# Exercise
Transcribe the full listing below exactly.
___ Data below
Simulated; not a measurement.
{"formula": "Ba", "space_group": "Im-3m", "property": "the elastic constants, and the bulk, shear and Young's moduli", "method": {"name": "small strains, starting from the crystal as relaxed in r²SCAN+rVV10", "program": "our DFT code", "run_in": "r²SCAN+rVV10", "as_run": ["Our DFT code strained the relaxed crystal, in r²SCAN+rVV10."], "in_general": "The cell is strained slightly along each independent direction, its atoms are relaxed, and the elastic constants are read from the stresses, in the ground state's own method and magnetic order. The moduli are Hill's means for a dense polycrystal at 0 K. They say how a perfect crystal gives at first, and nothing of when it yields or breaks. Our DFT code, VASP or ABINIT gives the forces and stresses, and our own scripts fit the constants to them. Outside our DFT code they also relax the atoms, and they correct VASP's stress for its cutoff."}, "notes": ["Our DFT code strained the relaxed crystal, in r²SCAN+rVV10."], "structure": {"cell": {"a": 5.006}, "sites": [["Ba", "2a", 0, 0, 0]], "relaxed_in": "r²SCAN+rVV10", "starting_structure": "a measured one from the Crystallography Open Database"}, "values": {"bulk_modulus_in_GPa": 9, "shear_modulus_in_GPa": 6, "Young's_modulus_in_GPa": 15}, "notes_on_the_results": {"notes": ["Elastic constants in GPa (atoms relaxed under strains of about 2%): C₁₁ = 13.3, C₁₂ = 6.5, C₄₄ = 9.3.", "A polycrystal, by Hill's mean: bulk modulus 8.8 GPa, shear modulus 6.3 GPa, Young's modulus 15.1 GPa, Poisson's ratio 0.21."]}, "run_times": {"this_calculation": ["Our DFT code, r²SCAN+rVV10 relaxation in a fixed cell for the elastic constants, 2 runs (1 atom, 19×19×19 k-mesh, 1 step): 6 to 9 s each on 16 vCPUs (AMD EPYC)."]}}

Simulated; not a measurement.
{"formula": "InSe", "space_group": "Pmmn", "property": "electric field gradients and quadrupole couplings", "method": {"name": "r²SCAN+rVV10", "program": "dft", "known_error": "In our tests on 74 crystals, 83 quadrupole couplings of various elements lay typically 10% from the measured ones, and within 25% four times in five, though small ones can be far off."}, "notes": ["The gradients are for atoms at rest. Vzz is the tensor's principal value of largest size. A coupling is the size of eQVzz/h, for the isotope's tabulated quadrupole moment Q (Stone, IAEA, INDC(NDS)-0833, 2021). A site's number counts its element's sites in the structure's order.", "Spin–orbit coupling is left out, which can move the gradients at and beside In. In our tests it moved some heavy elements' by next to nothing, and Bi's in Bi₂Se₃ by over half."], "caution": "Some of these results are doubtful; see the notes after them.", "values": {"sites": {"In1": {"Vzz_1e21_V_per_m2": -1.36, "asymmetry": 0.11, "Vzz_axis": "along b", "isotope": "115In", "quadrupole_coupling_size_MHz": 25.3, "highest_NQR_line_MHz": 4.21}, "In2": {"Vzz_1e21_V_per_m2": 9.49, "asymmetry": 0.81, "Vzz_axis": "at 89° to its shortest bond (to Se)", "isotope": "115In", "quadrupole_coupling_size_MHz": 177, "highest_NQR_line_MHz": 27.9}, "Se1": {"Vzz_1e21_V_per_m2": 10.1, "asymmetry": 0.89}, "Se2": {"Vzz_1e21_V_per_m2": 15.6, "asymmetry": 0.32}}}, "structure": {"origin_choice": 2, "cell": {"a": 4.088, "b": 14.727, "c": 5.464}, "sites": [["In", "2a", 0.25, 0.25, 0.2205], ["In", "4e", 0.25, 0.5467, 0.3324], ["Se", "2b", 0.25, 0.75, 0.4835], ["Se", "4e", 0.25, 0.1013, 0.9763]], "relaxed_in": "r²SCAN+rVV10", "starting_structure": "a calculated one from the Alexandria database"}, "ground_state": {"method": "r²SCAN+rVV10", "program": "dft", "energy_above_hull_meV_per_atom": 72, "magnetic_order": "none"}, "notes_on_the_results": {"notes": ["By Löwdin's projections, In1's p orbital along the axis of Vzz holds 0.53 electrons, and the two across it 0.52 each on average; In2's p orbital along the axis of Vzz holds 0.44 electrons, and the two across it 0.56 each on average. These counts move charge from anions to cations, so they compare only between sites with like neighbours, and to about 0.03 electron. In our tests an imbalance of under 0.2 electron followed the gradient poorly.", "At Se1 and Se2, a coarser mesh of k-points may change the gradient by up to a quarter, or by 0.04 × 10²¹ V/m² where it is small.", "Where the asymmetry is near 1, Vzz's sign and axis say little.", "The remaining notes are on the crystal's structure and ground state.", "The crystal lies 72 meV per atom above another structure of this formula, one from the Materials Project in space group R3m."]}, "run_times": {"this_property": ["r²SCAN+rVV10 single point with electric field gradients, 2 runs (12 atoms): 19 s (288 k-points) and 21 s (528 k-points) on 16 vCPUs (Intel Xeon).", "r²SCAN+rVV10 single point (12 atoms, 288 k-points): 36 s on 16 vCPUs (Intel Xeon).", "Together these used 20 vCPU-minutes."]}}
______
# Your solution
Simulated; not a measurement.
{"formula": "Ba", "space_group": "Im-3m", "property": "the elastic constants, and the bulk, shear and Young's moduli", "method": {"name": "small strains, starting from the crystal as relaxed in r²SCAN+rVV10", "program": "our DFT code", "run_in": "r²SCAN+rVV10", "as_run": ["Our DFT code strained the relaxed crystal, in r²SCAN+rVV10."], "in_general": "The cell is strained slightly along each independent direction, its atoms are relaxed, and the elastic constants are read from the stresses, in the ground state's own method and magnetic order. The moduli are Hill's means for a dense polycrystal at 0 K. They say how a perfect crystal gives at first, and nothing of when it yields or breaks. Our DFT code, VASP or ABINIT gives the forces and stresses, and our own scripts fit the constants to them. Outside our DFT code they also relax the atoms, and they correct VASP's stress for its cutoff."}, "notes": ["Our DFT code strained the relaxed crystal, in r²SCAN+rVV10."], "structure": {"cell": {"a": 5.006}, "sites": [["Ba", "2a", 0, 0, 0]], "relaxed_in": "r²SCAN+rVV10", "starting_structure": "a measured one from the Crystallography Open Database"}, "values": {"bulk_modulus_in_GPa": 9, "shear_modulus_in_GPa": 6, "Young's_modulus_in_GPa": 15}, "notes_on_the_results": {"notes": ["Elastic constants in GPa (atoms relaxed under strains of about 2%): C₁₁ = 13.3, C₁₂ = 6.5, C₄₄ = 9.3.", "A polycrystal, by Hill's mean: bulk modulus 8.8 GPa, shear modulus 6.3 GPa, Young's modulus 15.1 GPa, Poisson's ratio 0.21."]}, "run_times": {"this_calculation": ["Our DFT code, r²SCAN+rVV10 relaxation in a fixed cell for the elastic constants, 2 runs (1 atom, 19×19×19 k-mesh, 1 step): 6 to 9 s each on 16 vCPUs (AMD EPYC)."]}}

Simulated; not a measurement.
{"formula": "InSe", "space_group": "Pmmn", "property": "electric field gradients and quadrupole couplings", "method": {"name": "r²SCAN+rVV10", "program": "dft", "known_error": "In our tests on 74 crystals, 83 quadrupole couplings of various elements lay typically 10% from the measured ones, and within 25% four times in five, though small ones can be far off."}, "notes": ["The gradients are for atoms at rest. Vzz is the tensor's principal value of largest size. A coupling is the size of eQVzz/h, for the isotope's tabulated quadrupole moment Q (Stone, IAEA, INDC(NDS)-0833, 2021). A site's number counts its element's sites in the structure's order.", "Spin–orbit coupling is left out, which can move the gradients at and beside In. In our tests it moved some heavy elements' by next to nothing, and Bi's in Bi₂Se₃ by over half."], "caution": "Some of these results are doubtful; see the notes after them.", "values": {"sites": {"In1": {"Vzz_1e21_V_per_m2": -1.36, "asymmetry": 0.11, "Vzz_axis": "along b", "isotope": "115In", "quadrupole_coupling_size_MHz": 25.3, "highest_NQR_line_MHz": 4.21}, "In2": {"Vzz_1e21_V_per_m2": 9.49, "asymmetry": 0.81, "Vzz_axis": "at 89° to its shortest bond (to Se)", "isotope": "115In", "quadrupole_coupling_size_MHz": 177, "highest_NQR_line_MHz": 27.9}, "Se1": {"Vzz_1e21_V_per_m2": 10.1, "asymmetry": 0.89}, "Se2": {"Vzz_1e21_V_per_m2": 15.6, "asymmetry": 0.32}}}, "structure": {"origin_choice": 2, "cell": {"a": 4.088, "b": 14.727, "c": 5.464}, "sites": [["In", "2a", 0.25, 0.25, 0.2205], ["In", "4e", 0.25, 0.5467, 0.3324], ["Se", "2b", 0.25, 0.75, 0.4835], ["Se", "4e", 0.25, 0.1013, 0.9763]], "relaxed_in": "r²SCAN+rVV10", "starting_structure": "a calculated one from the Alexandria database"}, "ground_state": {"method": "r²SCAN+rVV10", "program": "dft", "energy_above_hull_meV_per_atom": 72, "magnetic_order": "none"}, "notes_on_the_results": {"notes": ["By Löwdin's projections, In1's p orbital along the axis of Vzz holds 0.53 electrons, and the two across it 0.52 each on average; In2's p orbital along the axis of Vzz holds 0.44 electrons, and the two across it 0.56 each on average. These counts move charge from anions to cations, so they compare only between sites with like neighbours, and to about 0.03 electron. In our tests an imbalance of under 0.2 electron followed the gradient poorly.", "At Se1 and Se2, a coarser mesh of k-points may change the gradient by up to a quarter, or by 0.04 × 10²¹ V/m² where it is small.", "Where the asymmetry is near 1, Vzz's sign and axis say little.", "The remaining notes are on the crystal's structure and ground state.", "The crystal lies 72 meV per atom above another structure of this formula, one from the Materials Project in space group R3m."]}, "run_times": {"this_property": ["r²SCAN+rVV10 single point with electric field gradients, 2 runs (12 atoms): 19 s (288 k-points) and 21 s (528 k-points) on 16 vCPUs (Intel Xeon).", "r²SCAN+rVV10 single point (12 atoms, 288 k-points): 36 s on 16 vCPUs (Intel Xeon).", "Together these used 20 vCPU-minutes."]}}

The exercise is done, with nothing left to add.